A 23-year veteran DeLand police officer investigated in thefts from a Goodwill store retired from the police department Thursday, police and investigative reports show.
Brice Miller, 58, chose to retire before police Chief Bill Ridgway could make a decision on the investigation’s findings, said Sgt. Chris Estes, DeLand police spokesman.
“The recommendation was for him to be terminated,” Estes said. “But Officcer Miller made an appointment with the chief and it was his choice to resign.”
Miller went into the state’s drop program three years ago meaning he had to leave his job in five years.
According to Internal Affairs reports, video surveillance showed Miller on at least two occasions driving in his patrol car while on shift to the Goodwill store and pulling behind the building at 1560 N. Woodland Blvd. after business hours.
Miller can be seen examining the items left outside the business by donors, loading it into his police car and driving off, an IA investigator said.
When told he was being investigated, Miller said he took the items to help a needy family. He said it all started when he took a blanket once to help a homeless person.
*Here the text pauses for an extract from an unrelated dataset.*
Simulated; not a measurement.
{"formula": "Ba(O2)2", "space_group": "P2_1/c", "property": "surface energy and band edges", "of": {"face": "(0 1 1)", "termination": "O, with O at 0.63 Å, Ba at 2.32 Å, 2 O at 2.58 Å and O at 3.27 Å beneath it as cut"}, "method": {"name": "r²SCAN on a slab", "program": "dft"}, "notes": ["The cut isn't flat, but goes round some atoms.", "The cut breaks 14.7 Ba–O (2.76 to 2.86 Å) bonds per nm², for the two new faces together.", "The slab is bare and stoichiometric. A learned potential (PET-OMat) chose its cut and starting positions, from which r²SCAN relaxed it, with its middle held.", "The remaining notes are on the crystal's structure and ground state.", "Where the moments lie on non-metals, the gap in r²SCAN can be far narrower than a hybrid functional's.", "r²SCAN can choose the wrong magnetic order, or give one to a crystal that really has none."], "caution": "Some of these results are doubtful; see the notes after them.", "structure": {"cell": {"a": 4.229, "b": 10.236, "c": 8.099, "beta": 104.63}, "sites": [["Ba", "4e", 0.1848, 0.1618, 0.3193], ["O", "4e", 0.1315, 0.0728, 0.7303], ["O", "4e", 0.2267, 0.7081, 0.5076], ["O", "4e", 0.2945, 0.0129, 0.6326], ["O", "4e", 0.4209, 0.7122, 0.4024]], "relaxed_in": "r²SCAN", "starting_structure": "a calculated one from the Alexandria database", "slab": {"atoms": 60, "thickness_A": 18.7, "surface_cell": {"a": 4.23, "b": 13.05, "gamma": 99.0}}}, "values": {"surface_energy_J_per_m2": null, "ionisation_energy_eV": null, "electron_affinity_eV": null}, "ground_state": {"method": "r²SCAN", "program": "dft", "energy_above_hull_meV_per_atom": 57, "magnetic_order": "ferromagnetic", "kind_of_order_is_decided_in_this_method": false}, "notes_on_the_results": {"notes": ["More than 3.5 Å below the face, neighbouring atoms move 0.7 Å against each other as the slab relaxes, so it may no longer be a piece of this crystal. So its figures are unreliable, and none is given as a value.", "The remaining notes are on the crystal's structure and ground state.", "Started from a learned potential's guess instead, DFT relaxes the crystal into another form, with space group P2_1/c and 16.13 Å³ per atom, which is 14 meV per atom lower, and which the energy above the hull doesn't count."], "on_the_method": {"known_error": "None applies, since it gives no value."}}, "run_times": {"this_property": ["The learned potential PET-OMat, first guess at the structure, which DFT may not use (20 atoms): 12 s on 4 vCPUs (AMD EPYC).", "The learned potential PET-OMat, screening and relaxations of candidate slabs, 4 runs: from 2.3 min (at most 96 atoms, 1 face) to 10 min (at most 96 atoms, 12 faces) on 16 vCPUs, summing to 22 min.", "r²SCAN relaxation in a fixed cell, 10 runs (spin-polarised, cell with vacuum): from 2.2 min (40 atoms, 18 k-points, 15 steps) to 8.3 min (40 atoms, 36 k-points, 19 steps) on 16 vCPUs (AMD EPYC), summing to 40 min.", "r²SCAN single point, 15 runs (spin-polarised): from 12 s (20 atoms, 105 k-points) to 6.5 min (60 atoms, 78 k-points, cell with vacuum) on 16 vCPUs, summing to 31 min.", "r²SCAN single point with band energies, 4 runs (spin-polarised): from 10 s (20 atoms, 56 k-points, bands at 1 k-point) to 7.8 min (60 atoms, 78 k-points, bands at 21 k-points, cell with vacuum) on 16 vCPUs (AMD EPYC), summing to 14 min.", "r²SCAN single point with band energies (20 atoms, 20 k-points, bands at 1 k-point, spin-polarised): 14 s on 4 vCPUs (AMD EPYC).", "HSE06 single point with band energies (20 atoms, 20 k-points, bands at 3 k-points, spin-polarised): 36 s on 16 vCPUs (AMD EPYC).", "HSE06 single point (40 atoms, 8 k-points, spin-polarised, cell with vacuum): 2.9 min on 16 vCPUs (AMD EPYC).", "Together these used 29 vCPU-hours.", "These runs were for 5 cuts of its faces together."]}}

Although Miller said he had permission from a store employee, numerous interviews by the investigator with the employees showed they never gave Miller permission to take the items.
The items consisted of clothing, dishes and glasses, the report shows.
Investigators identified the woman Miller had been giving the things to, a friend the officer had known for 12 years.
“What was learned from this was that the recipient of the property is a friend of his for many years and the actions seem personally motivated,” the investigator wrote in his report.
Miller told investigators he did not see signs posted by the business prohibiting people from taking items left outside the store.
“I would also submit that whether or not Officer Miller saw or read the signage, his presumed knowledge and years of experience should have given him pause and caused some concern that these actions would fall under scrutiny, particularly while on duty,” the invesigator said.
Police officials learned of the thefts of the donations from the Goodwill store when the loss prevention officer of the business contacted the police chief on May 21.
The loss prevention officer said that video surveillance had identifed a DeLand police officer removing property belonging to Goodwill. The video identified “PD 65″ the car assigned to Miller, reports state.
In a statement released this afternoon, Ridgway said: “It is unfortunate whenever an individual officer’s actions tarnish the image of law enforcement as a whole. When an incident of this type is alleged it affects the public trust and I am embarrassed that this incident involved a DeLand Police Officer. As the Chief of Police I can assure the public that this type of alleged behavior will never be tolerated.”